Many students each day are taught to “be good” in schools around the world, yet only some are given spiritual foundations as to why they should “be good.” Just being “good for goodness sake” or for personal gain as in good grades-good scholarships-good college-good job-good life thinking will only be so effective when push comes to shove in life situations that students will encounter. The tests and trials of life in big and small situations will reveal what they really believe and their actions will reveal their worldview. The latter part of the saying “Time heals wounds and wounds heels” reflects how we so often see careers and reputations undone through moral and ethical failings – research tells us it is hard to end our careers well. Moral and ethical failings are often the result of pride (“It can’t happen to me because I am above it all”) or laziness (“I can cut this corner or treat someone this way and get away with it”) or magical thinking (“It won’t happen to me or I won’t get caught”). Lack of discipline, lack of courage, and lack of character development all contribute to these failings. If I do not really regard others as image-bearers worthy of my love because of my desire to show Christ’s love, it is more likely that I will not see the need for ethical and moral behavior toward them. My best behavior done through my own power, if not directed toward worship, is more likely to simply increase my pride and self-reliance. If we do not encourage our students to see their behavior as connected or disconnected to foundational spiritual belief, it is not as likely that their lives will translate into obedience, humility, kindness, love, and other fruits of the Spirit.

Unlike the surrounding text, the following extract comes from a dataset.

Simulation summary

At the r2SCAN+rVV10 level, yttrium bismuth telluride (Y5Bi4Te) in #87 shows an Y 4d orbital occupancy per atom of 2.0, a Bi 6s orbital occupancy per atom of 1.6, a Bi 6s-band center vs. EF (occupied states) of -11.33 eV, a Bi 6p orbital occupancy per atom of 3.9, a Bi 6p-band center vs. EF (occupied states) of -2.78 eV and a Te 5s orbital occupancy per atom of 1.7.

How can we specifically work toward this outcome of a flourishing student? The aspect of adult modeling moral and ethical behavior looms large. We create classroom and school cultures where the desire to live morally and ethically can thrive or be discouraged. We must start with our own hearts, motives and worldview – as adults are we demonstrating spiritual obedience simply out of fear of judgment or out of true love for others and a desire to love God and to do the right thing? Bill Hybels’ book: Who You Are When Nobody’s Looking: Choosing Consistency, Resisting Compromise gives us an immediate challenge just from the title and is a great resource to work through with students or your own children. We need to both share and examine difficulties in this area and encourage good choices by students. It may be helpful with middle and high school students to make use of dilemmas and case studies so that moral and ethical principles can be applied to real life situations. A book such as Rozema and VanderArk’s No Easy Answers – Making Good Decisions in an Anything Goes World or CSI’s Exploring Ethics texts are very helpful tools.